Nobody to-day who has a right to have an opinion believes that God ever drowned the world. That is gone. As to the question as to whether we have an infallible book to guide us in religious matters, there are very few scholars in any church to-day, so far as my investigations have led, who hold any such opinion. That is gone; and the Bible, the Old Testament, at any rate is coming to be recognized, not as infallible revelation, but as ancient literature, immensely interesting, full of instruction, but not as an unquestioned guide in any department of life.
There are many among the nominally old churches who are coming to hold a very different theory concerning Jesus, his life, his death, and the effect of his death on the salvation of man. More reasonable ideas are prevailing here.

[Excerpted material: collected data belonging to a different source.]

Task: estimate the DFT (r2SCAN) result for LaTi2FeO6 (R3).
Answer: net magnetic moment μ 0.30 Bohr magnetons per atom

* Co4Ni5Pt (No. 38): PET-OMat-S (machine-learned potential) E_f 0.0 eV per atom
* Cs2LiAlCl6 (No. 164): r2SCAN E_f -2.1 eV per atom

Computed values

With ωB97M-V//ωB97X-D3(BJ), we obtain for gaseous Ag(NH3) (name: amminesilver) a Ag 5s share of the orbital emptied by vertical ionization of 89 %, a share of the orbital emptied by vertical ionization that lies outside the free atoms' occupied shells of 5 % and a root-mean-square radius of the orbital emptied by vertical ionization of 2.0 Å.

Simulation summary

triclinic Hf$_8$C$_3$N$_3$ [P-1], neutral Hf vacancy defect (VHf) (site 2 of 5), 28-atom cell, from the pure elements; LDA (remark: doubtful: it includes the strain energy of another functional's geometry); formation energy E$_f$: 3.99 eV
trigonal Ta$_5$WAl$_2$C$_4$ [P-3m1], neutral Ta vacancy defect (VTa) (site 3 of 3), 48-atom cell, from the pure elements; OFR2 (remark: doubtful: it includes the strain energy of another functional's geometry); formation energy E$_f$: 4.43 eV
rhombohedral Sc$_8$Si$_3$Te$_4$Se [R-3m], neutral Te vacancy defect (VTe) (site 1 of 2), 32-atom cell, from the pure elements; HSE (remark: doubtful: it includes the strain energy of another functional's geometry); formation energy E$_f$: 3.83 eV
ZrRhAl2 [P4/mmm], neutral Al vacancy, 32-atom cell, from the pure elements; GGA-PBEsol; formation energy E$_f$: 2.97 eV
orthorhombic Sr$_2$CuF$_6$ [Cmce], neutral Cu vacancy defect (VCu), 36-atom cell, from the pure elements; GGA-PBEsol; formation energy E$_f$: 3.24 eV
NaBa3IrO6 [R-3c], neutral Na vacancy, 44-atom cell, from the pure elements; PET-OMat-S (machine-learned potential); formation energy E$_f$: 2.25 eV
rhombohedral VZn$_3$Ga$_3$ [R-3m], neutral Zn antisite on the vanadium site (Zn$_\text{V}$), 28-atom cell, from the pure elements; r²SCAN; formation energy E$_f$: 2.75 eV
K3Cu2O4 [Cmcm], neutral H interstitial, 36-atom cell, from the pure elements; GGA-PBEsol; formation energy E$_f$: -0.57 eV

First-principles data

AgYS₂, thin (001)-oriented layer, thickness: approx. 12 Å, indexing: ordered cell, substitution: Se for outermost S by HSE06 → calculated band gap 2.74 eV
Ca₂NBr in #166, (11-20) surface, slab thickness = 7.3 Å by HSE06@PBE → calculated band gap 2.09 eV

DFT results

Formula  Symmetry  Case  Functional  Remark  Proportion of the vibrational mode's kinetic energy localised on one carbon atom 1.42 Å from the defect's carbon  Fractional contribution of the defect's carbon atom to the kinetic energy of the mode  Fractional contribution to the mode kinetic energy from a Si neighbour 1.71 Å away from the C of the defect  Proportion of the vibrational mode's kinetic energy localised on one carbon atom 1.34 Å from the defect's carbon
4H-SiC  P63mc  interstitial C next to interstitial N, 4H polytype, charge +1, Cs symmetry, local vibrational mode: the 4th highest of 5, mainly a stretch of Si-C  r2SCAN meta-GGA  may lie within the host's longitudinal optical band  0.34  0.17  0.16  0.08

{"compound": "RuCoNiCu₂Al₅", "space_group": "Amm2", "method": "hybrid DFT (HSE06)", "magnetic moment per atom [μ_B/atom]": 0.08}
{"compound": "FeOCl (iron(III) oxychloride)", "system": "nanosheet", "method": "DFT (LDA)", "remark": "not the ground state", "magnetic moment per atom [μ_B/atom]": 1.37}
{"compound": "Mg₃Gd₂Co₂", "space_group": "C2/m", "method": "BEEF-vdW", "remark": "doubtful", "magnetic moment per atom [μ_B/atom]": 1.94}
{"compound": "RhCo₇", "space_group": "P6̄m2", "system": "-1.2% equibiaxial strain in (112̄0)", "method": "DFT (r2SCAN)", "magnetic moment per atom [μ_B/atom]": 1.66}
{"compound": "Fe₇Co", "space_group": "Pmmm", "method": "rVV10", "magnetic moment per atom [μ_B/atom]": 2.21}
{"compound": "CoCuO₄", "space_group": "I4₁md", "system": "at 12 GPa", "method": "DFT (PBEsol)", "magnetic moment per atom [μ_B/atom]": 0.27}
{"compound": "Fe₂Ni", "space_group": "Cmcm", "method": "DFT (LDA)", "magnetic moment per atom [μ_B/atom]": 1.57}
{"compound": "Ru₃RhCo₆", "space_group": "P3m1", "method": "DFT (r2SCAN)", "magnetic moment per atom [μ_B/atom]": 1.05}
{"compound": "Ru₅Si₃", "space_group": "Cmmm", "method": "DFT (r2SCAN)", "magnetic moment per atom [μ_B/atom]": 0.17}
{"compound": "HfZrFe7", "space_group": "Cm", "method": "DFT (r2SCAN)", "magnetic moment per atom [μ_B/atom]": 1.67}
{"compound": "Ba₂RuFeO₆", "space_group": "Fm3̄m", "system": "+1.5% uniaxial deformation along [111], cell otherwise fixed", "method": "v2-sregTM", "magnetic moment per atom [μ_B/atom]": 0.77}
{"compound": "L12 FePt3", "space_group": "Pm-3m", "experimental value": "FePt3 (disordered fcc, Fm-3m): saturation moment per atom 1 μB (disordered by cold working, low temperature)", "method": "DFT (LDA)", "remark": "not the ground state", "magnetic moment per atom [μ_B/atom]": 1.04}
First-principles data

[ωB97M-V/SMD//B3LYP-D4] the aqueous cleavage of the Si-O bond of Si(OH)2-O in the ring Si(OH)2O(Si(OH)2O)2 (a cluster model of strained SiO2) by HF with H3O⁺, 3 further explicit waters, etchant at 1 mol/L, its parts already together, associative path (remark: this method missed its lab check): gas-phase ΔE_el part of the activation Gibbs energy at 25 °C = -91.8 kJ mol⁻¹, implicit-solvent correction to the activation free energy at 25 °C = 59.6 kJ mol⁻¹, zero-point vibrational energy (ZPVE) contribution to the Gibbs energy of activation at 25 °C = 18.4 kJ mol⁻¹, thermal enthalpy contribution to the Gibbs free energy of activation at 25 °C = -4.9 kJ mol⁻¹, activation entropy term −TΔS‡ at 25 °C = 67.8 kJ mol⁻¹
DFT results

Ti$_2$NbZn [P4/mmm] by DFT (PBEsol) → density of states within about 0.4 eV of the Fermi level 1.020 states/eV per atom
Computed values

Sc4ON (Imma) | r²SCAN | elastic constant C44 90.9 GPa | elastic constant C55 90.2 GPa | elastic constant C66 34.0 GPa
BiScMoO6 (P-31c) | r²SCAN | elastic constant C11 270 GPa | elastic constant C12 126 GPa | elastic constant C13 93.8 GPa | elastic constant C33 153 GPa | elastic constant C44 71.3 GPa | elastic constant C15 19.0 GPa
Y3Mg3Zn2Al (P-62m) | r²SCAN | elastic constant C11 86.4 GPa | elastic constant C12 30.7 GPa | elastic constant C13 53.6 GPa | elastic constant C33 78.5 GPa | elastic constant C44 54.3 GPa
CsCl-type MgRh | r²SCAN | elastic constant C11 196 GPa | elastic constant C12 94.8 GPa | elastic constant C44 79.1 GPa
C6H8Cl2N4S2 (P21/c) | r2SCAN+rVV10 | elastic constant C11 28.6 GPa | elastic constant C12 14.0 GPa | elastic constant C13 19.2 GPa | elastic constant C22 33.1 GPa | elastic constant C23 11.1 GPa | elastic constant C33 24.2 GPa
Y5Mg4Hf (P4/mmm) | r²SCAN | elastic constant C11 75.7 GPa | elastic constant C12 26.8 GPa | elastic constant C13 41.6 GPa | elastic constant C33 53.9 GPa | elastic constant C44 50.8 GPa | elastic constant C66 35.0 GPa
NbAu3 (P4/mmm) | r²SCAN | elastic constant C11 214 GPa | elastic constant C12 135 GPa | elastic constant C13 147 GPa | elastic constant C33 207 GPa | elastic constant C44 53.3 GPa | elastic constant C66 32.4 GPa
LaAsSe (P21/m) | r2SCAN+rVV10 | elastic constant C46 -0.2 GPa
RhSi4As4 (P1) | r²SCAN | elastic constant C24 8.2 GPa | elastic constant C25 4.8 GPa | elastic constant C26 9.9 GPa | elastic constant C34 2.0 GPa | elastic constant C35 -1.9 GPa | elastic constant C36 -6.9 GPa
BiAsO4 (P21/c) | r²SCAN | elastic constant C44 46.8 GPa | elastic constant C55 35.7 GPa | elastic constant C66 39.5 GPa | elastic constant C15 -1.5 GPa | elastic constant C25 -12.7 GPa | elastic constant C35 -11.1 GPa
nine-layer rhombohedral BaRuO3 | r²SCAN | elastic constant C11 194 GPa | elastic constant C12 72.4 GPa | elastic constant C13 65.9 GPa | elastic constant C33 238 GPa | elastic constant C44 35.0 GPa | elastic constant C14 0.6 GPa
C26H20N2O8 (P-1) | r2SCAN+rVV10 | elastic constant C45 1.7 GPa | elastic constant C46 4.9 GPa | elastic constant C56 -3.7 GPa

Simulation summary

According to RPBE//PBE0-D3(BJ), the gas-phase reaction Al(CH3CH(CH2)CH3)Br2 → Al(CH3)Br2 + CH3CHCH2 (remark: not checked against measurements) has a ΔrH(298 K) of 40.4 kJ mol⁻¹.
According to r2SCAN-D4//ωB97X-D3(BJ), the gas-phase ligand exchange TaI5 + Si2H6 → TaHI4 + SiH3SiH2I (remark: not checked against measurements) has a ΔrH(298 K) of 16.9 kJ mol⁻¹.
At the ωB97M(2)//PBE0-D3(BJ) level, the gas-phase reaction Te(SiMe3)2 + NH3 → Te(SiMe3)(NH2) + SiHMe3 (remark: not checked against measurements) shows a ΔH_rxn at 298 K of 135.0 kJ mol⁻¹.
At the r2SCAN-D4//ωB97X-D3(BJ) level, the gas-phase abstraction Rh(EtCp)(chd) + H → Rh(cyclo[C(CHCH3)CHCHCHCH])(chd) + H2 (chd: 1,3-cyclohexadiene) (remark: the same calculation in ωB97M-V missed its lab check on transition metals' reaction enthalpies) shows a ΔrH(298 K) of -83.0 kJ mol⁻¹.
According to optB88-vdW//PBE0-D3(BJ), the gas-phase reaction cyclo[C(CH2CH3)(SiI3)CHCHCHCH] → cyclo[C(CHCH3)CHCHCHCH] + SiHI3 (remark: not checked against measurements) has a ΔrH(298 K) of 105.3 kJ mol⁻¹.
According to PBE0-D3(BJ)//ωB97X-D3(BJ), the gas-phase protolysis Rh(acac)3 + HCl → Rh(acac)2Cl + Hacac (Hacac: acetylacetone (enol), acac: acetylacetonate) (remark: the same calculation in ωB97M-V missed its lab check on transition metals' reaction enthalpies) has a ΔrH(298 K) of 70.3 kJ mol⁻¹.
At the rev-vdW-DF2//PBE0-D3(BJ) level, the gas-phase reaction CH3C(CH2)CCH → CH2CCCH + CH3 shows a ΔrH(298 K) of 354.6 kJ mol⁻¹.
At the ωB97M(2)//PBE0-D3(BJ) level, the gas-phase reaction TiEt4 + H2S → TiEt3(SH) + C2H6 (remark: not checked against measurements) shows a ΔH_rxn at 298 K of -148.0 kJ mol⁻¹.
According to r2SCAN-D4//PBE0-D3(BJ), the gas-phase reaction WOBr4 + H2 → W(O)HBr3 + HBr (remark: not checked against measurements) has a ΔH_rxn at 298 K of 68.6 kJ mol⁻¹.
At the ωB97M-V//ωB97X-D3(BJ) level, the gas-phase abstraction Ru(C6H6)(chd) + H → Ru(cyclo[CH2CHCHCHCHCH])(C6H6) + H2 (chd: 1,3-cyclohexadiene) (remark: this method missed its lab check on transition metals' reaction enthalpies) shows a ΔrH(298 K) of -78.2 kJ mol⁻¹, a ΔG_rxn (100 °C, 1 bar) of -86.6 kJ mol⁻¹, a ΔG_rxn (200 °C, 1 bar) of -89.1 kJ mol⁻¹, a ΔG_rxn (300 °C, 1 bar) of -91.6 kJ mol⁻¹ and a ΔG_rxn (400 °C, 1 bar) of -94.2 kJ mol⁻¹.
At the CCSD(T)//ωB97X-D3(BJ) level, the gas-phase ligand exchange NbI5 + BH3 → NbHI4 + BH2I (remark: not checked against measurements) shows a ΔrH(298 K) of 10.3 kJ mol⁻¹.
At the r2SCAN-D4//PBE0-D3(BJ) level, the gas-phase reaction Si(CH3)3(N(CH3)2) → SiH(CH3)3 + CH3NCH2 (remark: not checked against measurements) shows a ΔrH(298 K) of 149.1 kJ mol⁻¹.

DFT results

According to r²SCAN, the (2-1-11) surface of Ba3Ti14N21 (space group P3) has a surface formation energy of 1.17 J m-2. According to r²SCAN, the (211) surface of BaRh2P4 (space group I4/mmm) has a surface formation energy of 0.72 J m-2.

First-principles data

Task: estimate the HSE06 ΔSCF on r²SCAN+rVV10 geometries result for an In atom (bonded to 2 O of the surface) of intact adsorbed InCp on amorphous InGaZnO4 with a surface OH density of 6.9 nm⁻² (surface coverage 0.86 nm⁻²) (remark: its lab check passed, but had no case like this; one small patch, and a learned potential made the glass; the surface is metastable, as it has a lower form; partly dissociated, with a bond stretched by over 18%; its calibration, in a metal, may not carry over).
Answer: In 3d5/2 core-electron binding energy (CEBE) from the adsorbate-free substrate's vacuum level on a scale anchored to one measured line 449.60 eV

Computed values

We ran r2SCAN on C on Si's site next to interstitial Ni in diamond cubic Si (Fd-3m) (charge 0, Cs symmetry) (remark: further local modes may be missing) and found that its mean bond length d_C–Si from the defect C to its 4 nearest Si atoms (64-atom host supercell, 1×1×1 k-mesh) is 2.015 Å and its total magnetic moment (spin contribution) is 0 μ_B.
When gaseous Nb(NtBu)Cl (name: (tert-butylimido)chloroniobium) is calculated with ωB97M-V//ωB97X-D3(BJ), the energy change of the cation on relaxation from the neutral geometry is -0.20 eV.
When the aqueous-phase ligand exchange [Ag(H₂O)₅]⁺ + S₂O₃²⁻ → [Ag(S₂O₃)(H₂O)]⁻ + 4 H₂O (ligand, in any protonation state: thiosulfate) is calculated with DLPNO-CCSD(T)/CBS//B3LYP-D4 plus ωB97M-V/SMD solvation with no outer waters (remark: the same calculation in ωB97M-V/SMD missed its lab check; the method's mean absolute error on like measurements is 9.5 log units; a structure keeps a stray imaginary mode), the log10 of the association constant at 25 °C is 20.4.
We ran RPBE at r²SCAN's lattice on the complex formed by H at an interstitial site and H at an interstitial site in cubic diamond (carbon) (q = 0, C3v) and found that its defect bond length d_H-C (2nd shortest) is 1.027 Å and its defect bond length d_H-C (shortest) is 1.024 Å.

Sc6InN7 in Immm, -4.5% uniaxial strain along [010] by DFT-PBE → uniaxial stress (tension positive) -17.52 GPa
CrTiCN in P4/mmm, -3% uniaxial strain along [100] by DFT (LDA) (remark: not the ground state; doubtful) → uniaxial stress (tension positive) -10.03 GPa
ordered W0.5Mo0.5O3 in No. 74, uniaxial strain ∥ [010]: +1% by DFT (r2SCAN) → uniaxial stress (tension positive) 4.624 GPa
CsK3Hg4Sb4 in P2/m, +1.5% uniaxial strain along [100] by DFT-PBE → uniaxial stress (tension positive) 0.434 GPa
monoclinic C2Sr, uniaxial strain ∥ [001]: -1% by optB88-vdW → uniaxial stress (tension positive) -0.293 GPa
tetragonal BCr, uniaxial strain ∥ [100]: -1.5% by DFT-PBEsol (remark: doubtful) → uniaxial stress (tension positive) -8.059 GPa
Ga2AlInSb4 in Pmm2, +4.5% uniaxial strain along [010], other dimensions held by DFT-PBE → uniaxial stress (tension positive) 3.275 GPa
ordered CuInSe1.5S0.5 in No. 5, uniaxial strain ∥ [010]: +1.6% by DFT-PBE (remark: doubtful) → uniaxial stress (tension positive) 0.679 GPa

Computed values

Cs2Te3 (Cmc2_1) / r2SCAN and r2SCAN+rVV10 (remark: signs depend on the cell's orientation) / r33 (electronic contribution): 35.0 pm/V / r51 (electronic contribution): 31.6 pm/V / r13 (electronic contribution): 24.6 pm/V / r42 (electronic contribution): 0.57 pm/V / r23 (electronic contribution): 1.14 pm/V
W2C (P-31m) / r2SCAN / vibrational free energy at 50 K: 58 meV/atom / vibrational free energy at 100 K: 55 meV/atom / vibrational free energy at 200 K: 40 meV/atom / vibrational free energy at 298 K: 16 meV/atom / vibrational free energy at 600 K: -93 meV/atom / vibrational free energy at 1000 K: -293 meV/atom
2H-SnS2, at 600 K / r2SCAN+rVV10 / lattice thermal conductivity (κl) along [100]: 7.5 W/(m K) / phonon thermal conductivity along b: 7.5 W/(m K) / κL along c: 1.1 W/(m K)
WCu2Se4 (I-42m) / r2SCAN and r2SCAN+rVV10 / highest polar LO phonon frequency: 308 cm⁻¹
BeZr<sub>3</sub>O in Cmcm; r²SCAN; 300 K resistivity of 8-nm-wide square nanowires from r2SCAN, corrected for spin-orbit interaction where applicable: 45.6 uOhm cm; τ<sub>Drude</sub> (300 K, r2SCAN, SOC-corrected where applicable): 6.4 fs; phonon-limited resistivity at 77 K from the Ziman formula (r2SCAN, including any spin-orbit correction): 8.16 uOhm cm; ω<sub>p</sub> (r2SCAN + SOC correction, if any): 3.53 eV; temperature coefficient of the phonon-limited resistivity at room temperature (r2SCAN, with any spin-orbit correction): 0.386 % per K; resistivity anisotropy ρ<sub>max</sub>/ρ<sub>min</sub> (r2SCAN, with any spin-orbit correction): 4.13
Computed values

HSE06 gives the (010) surface of ZrTiSiGe [Pm] (12.9 Å film) a work function of 3.68 eV. r2SCAN+D3(BJ)-ATM predicts that the (001) surface of CuPdBiSe3 [P212121] (20.0 Å film) has an electron affinity of 4.54 eV. r2SCAN predicts that MgAg2Cu [I-4m2] has a formation energy of -0.05 eV per atom. r2SCAN+D3(BJ)-ATM gives In(i)× in In5GaAl2As8 [Pm] (32-atom cell, from the pure elements) (remark: doubtful: it includes the strain energy of another functional's geometry) a formation energy of 2.38 eV. PBEsol gives a (010)-oriented slab of Sr3Al2Ge2 (about 7 Å thick, with In for the outermost Al) a mean distance to the nearest neighbour of 2.853 Å, a height between the outermost atoms of 5.722 Å and a distance from a replaced site to the nearest atom of the rest of the film of 2.594 Å. HSE06 predicts that S(P) in RaCd2P2 [P-3m1] (1 in 12) has a calculated widest gap near the Fermi level of 1.074 eV and a calculated gap between filled and empty levels of 0.000 eV. r2SCAN+D3(BJ) gives the (001) surface of AlSiP3 [Pnma] (9.1 Å film) an ionization potential of 5.36 eV. HSE06+D3(BJ) gives La2GeI2 [P-3m1] a calculated smallest direct gap of 0.763 eV and a hole mass (harmonic mean over directions) of 0.747 m_e. HSE06 predicts that a (101)-oriented slab of Rh5Zn (about 10 Å thick ({331} on the underlying cubic axes), with Pt for the outermost Rh) has a density of states within about 0.2 eV of the Fermi level of 0.709 states/eV per atom. PBEsol gives Au substituting for Ni in CoNi2Al4 [R-3m] (1 in 8) a density of states within about 0.4 eV of the Fermi level of 0.308 states/eV per atom. r2SCAN predicts that Na2MnH6 [Fm-3m] has a volume of 10.8 Å³ per atom. EAM (force field) predicts that Fe2CoPt2Ni [P4mm] (remark: without LO-TO splitting) has a highest zone-center phonon frequency of 292 cm⁻¹. r2SCAN gives V(Pt)× (site 2 of 3) in Pt5Pd3 [P4/mmm] (32-atom cell) a density of states within about 0.4 eV of the Fermi level of 1.446 states/eV per atom. HSE06 predicts that TaCoCuAl [P4mm] has a density of states within about 0.4 eV of the Fermi level of 0.410 states/eV per atom. r2SCAN+D3(BJ) gives Cr substituting for Re (next to 3 Re, 1 S, 3 Se and 2 Te) in Re2SSe2Te [P-1] (1 in 12) a net spin moment of the cell of 1 μB and a largest spin moment on one atom of 2.007 μB. PET-OMAD-S (machine-learned potential) predicts that Ti8NbWN10 [Cmmm] has an elastic Debye temperature of 725.5 K.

In every direction also there are thousands on thousands who are becoming freed from that horrible incubus of fear as they look out towards the future.
As you note then, point after point of this old scheme of the universe is disappearing, being superseded by something else; until I am astonished, as I converse with friends in the other churches, to find how little of it is really left, how little of it men are ready, out and out, to defend. In conversation with an Episcopal clergyman a short time ago on theological questions, we agreed so well that I laughingly said I saw no reason why I should not become a clergyman in the Episcopal Church.
Now, friends, what I wish you to note is this: that there is not one single point in this old scheme of the universe that can be reasonably defended to-day. It is passing away from intelligent, cultivated human thought.